According to the comments on LEDs, which color of wire in US home wiring gets hot when the two wires are put out in the sun?

# [Excerpted passage]

____

Something I learned from AvE (I think) years ago that lets you instantly remember which lead is positive on LEDs or electrolytics: you can create a + sign with the longer lead by cutting the extra length off and turning it sideways. Physical memory tricks like that have really helped me along the way. Another one I just remembered is how to remember which wire is live and which wire is neutral in US home wiring: put the two wires out in the sun, the black one gets hot and the white one stays neutral.
In the real world component leads are often trimmed so you cannot count on one being longer than the other. So you're better off looking inside the LED to see what polarity it is. There you just remember the bigger bit is the ground. I also equate the bigger bit to being the "land". I've heard of anvil and post but that has no meaning to me. Land on the other hand is earth or ground.
Thank you so much for this video, I've got an LED project I'm going to work on and gathering as much information as I can on it before I start and this was very good for setting some ground rules for me.
As someone who hadn't thought about annodes and cathodes in 5+ years (GCSE chemistry) and is trying to learn electronics, this is so useful! especially as i don't understand your other vids as I have no clue what's being said, but I'm learning!!
Thanks for anther great educational video.. there is always something to learn from you eg the internals of a diode. I know the basisc of electronics but i often dive into the beginners titled vids to see what knowledge pple pass on. Cheers from Down Under..
Fantastic video, very concise and informative. You answer one of the most basic questions for enthusiast looking for a simple answer regarding LED's. I subscribed and going to go through your other videos, little refresher never hurt anyone, even someone whos been into electronics for 30 some years.
Thank you for this information. how do I calculate the power needed to make a sign like great Scott. I want to make three signs. Man cave, she shed and war room. Is it better to run them parallel or series? How do I figure out what voltage I'll be needing?
Interesting,. Looking to find a video to explain the resistor size needed to drive some 0.5W LEDs I just got off of allyexpress. Sadly only information I've been given on them is that they are 1/2Watt, and voltage. How do I convert Watts to amps
Great video, I happened to learn a thing or two about LEDs that I somehow never seem to come across. Thank you, and for all the videos you put out which have tons of knowledge for beginners to your Big Clive's 😂👏🏼
Great video Mr. !! You killed 3 innocent LEDs for imparting your knowledge to the world ! I'm subscribing to your channel right away. Love from Singapore.
great video.ez to learn the way you do it. can you do or explain to me how this would work if youre powering a clock LED bulb under AC power 120V? i calculated a resistor like 11,450. is that possible. did I do it right?

____

# [Dataset content]
According to HSE, sodium lutetium sulfide [R-3m] has a calculated Eg^dir of 4.34 eV.
According to HSE, MgHg3S4 [I-42m] has a calculated Eg^dir of 1.34 eV, a crystallographic density Dx of 6.24 g/cc and an energy relative to competing phases of 9 meV atom⁻¹.
Measurements on BiMg2VO6 (Cmcm) find a density of 5.093 g/cm³ (single crystal, calculated from X-ray cell, single-crystal X-ray diffraction). At the r²SCANh level, BiMg2VO6 [Cmcm] shows a calculated Eg^dir of 4.62 eV, a crystallographic density Dx of 5.11 g/cc and an energy relative to competing phases of 5 meV atom⁻¹.
Experiment gives InN (P63mc) a band gap of 0.7 eV (approximate). Experiment gives InN (wurtzite, P63mc) a density of 6.78 g/cm³. According to r²SCANh, B1 indium mononitride has a calculated Eg^dir of 1.97 eV, a crystallographic density Dx of 8.58 g/cc and an energy relative to competing phases of 173 meV atom⁻¹.
According to HSE, Sr2Zn2As3 [C2/m] has a calculated Eg^dir of 0.72 eV and a calculated energy gap including spin-orbit interaction of 0.66 eV.
At the HSE level, epsilon-silver vanadium oxide shows a calculated Eg^dir of 2.50 eV, a crystallographic density Dx of 4.74 g/cc and an energy relative to competing phases of 25 meV atom⁻¹.
According to HSE, ZrSeS [P2_1/m] has a calculated Eg^dir of 1.50 eV.
According to HSE, BiCdO3 [R3] has a calculated Eg^dir of 2.41 eV.
According to HSE, Ba4SnS5 [I4] has a calculated Eg^dir of 2.94 eV.
According to HSE, DyTaO4 [C2/c] (remark: 4f levels left out) has a calculated Eg^dir of 5.87 eV.
At the HSE level, lithium niobite [P6_3/mmc] shows a calculated Eg^dir of 2.40 eV and a calculated energy gap including spin-orbit interaction of 2.34 eV.
At the HSE level, BaSrZnP2 [Cmc2_1] shows a calculated Eg^dir of 1.17 eV and a calculated energy gap including spin-orbit interaction of 0.61 eV.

DFT results

(As2)(As4S4) [P-4m2], (201) surface
functional: r²SCAN+rVV10
remark: perhaps lowered by a distortion
surface energy σ: 0.10 J m⁻²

| formula | space group | system | functional | computed band gap [eV] | observed |
|---|---|---|---|---|---|
| AlSeH | P1 | on the lattice of GaSeH | GW (G₀W₀@HSE06) | 3.22 | - |
| Pt2CoNiCu2Al4 | Cm | - | HSE | 0.00 | - |
| B1 zinc oxide | - | -1.5% uniaxial strain along [111] | HISS | 3.83 | unstrained ZnO (P63mc): band gap = 3.34 eV |
| Sr4Bi2O | I4/mmm | - | r²SCAN+rVV10 | 1.22 | - |
| Zr2Pt2GaSb | I-42d | +2.4% uniaxial strain along [110], other dimensions held | GGA-PBEsol | 0.96 | - |
| PtLi2In | P4/mmm | - | HSE | 0.00 | - |
| NiAu4In | P4/mmm | on the lattice of NiAu4Ag | HSE | 0.00 | - |
| SrNiCl6 | R-3m | - | r²SCANh | 1.03 | - |
| LaRhAl4Si2 | P4/mmm | - | HSE12s | 0.00 | - |
| γ-indium monoselenide | - | - | LDA | 0.20 | band gap = 1.32 eV (rhombohedral, indirect) |
| ZrRuNiZn | F-43m | - | GGA-PBEsol | 0.00 | - |
| SrB2ZrS3O3 | P1 | - | PBE0-1/3 | 4.74 | - |
| thortveitite-type scandium disilicate | - | -3% biaxial strain in the (100) plane | HSE | 6.42 | - |
| TaNbC | P31m | - | HSE | 0.00 | - |
| ordered Mg2RhSn0.5Ge0.5 | P-6m2 | - | HSE12 | 0.00 | - |
| Pb3SnTe4 | R-3m | - | r²SCAN+rVV10 | 0.80 | - |
| molybdenum diphosphide | Fd-3m | - | PBEsol+DMFT | 0.00 | MoP2 (orthorhombic Cmc21): band gap = 0 eV (metallic, no gap) |
| Pb2CdS3 | Immm | +4.5% biaxial strain in the (001) plane | SG4 | 0.36 | - |
| Cs2NaRhF6 | Fm-3m | +3% biaxial strain in the (001) plane | rSCAN | 2.41 | - |
| Lu2InSn3O6 | C2/m | -1% biaxial strain in the (010) plane | HSE | 0.00 | - |
| CdPt5Sb | P4/mmm | - | optB86b-vdW | 0.00 | - |
| ordered Hf0.5Zr0.5RhAs | R3m | - | evGW0@r²SCAN | 1.32 | - |
| scandium iodide | R-3 | -1.5% biaxial strain in the (0001) plane | DD-RSH-CAM | 3.71 | - |
| Hf3ZrTi2N6 | P-6m2 | - | MS-PBEl | 0.00 | - |
| Rb2Na2TiTe4 | C222 | - | LDA | 0.98 | - |
| SrLaNaSSe2 | Cmcm | - | r²SCAN+SOC | 2.12 | - |
| ZrPtGe | F-43m | -3% biaxial strain in the (001) plane | GGA-PBEsol | 1.14 | - |
| ordered BaZn0.5Cd1.5O3 | C2 | - | HISS+SOC | 2.63 | - |
| Zr2N2O | I4/mmm | +0.8% biaxial strain in the (001) plane | LDA | 1.44 | - |
| ScGaCO | R-3m | - | mBJ | 1.16 | - |
| Ti4GaSn | P-6m2 | -4.5% biaxial strain in the (11-20) plane | HSE12s | 0.00 | - |
| SrCa2Cd3O6 | C2/m | - | M05 | 3.84 | - |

____

# [Result of the exercise]
The black one.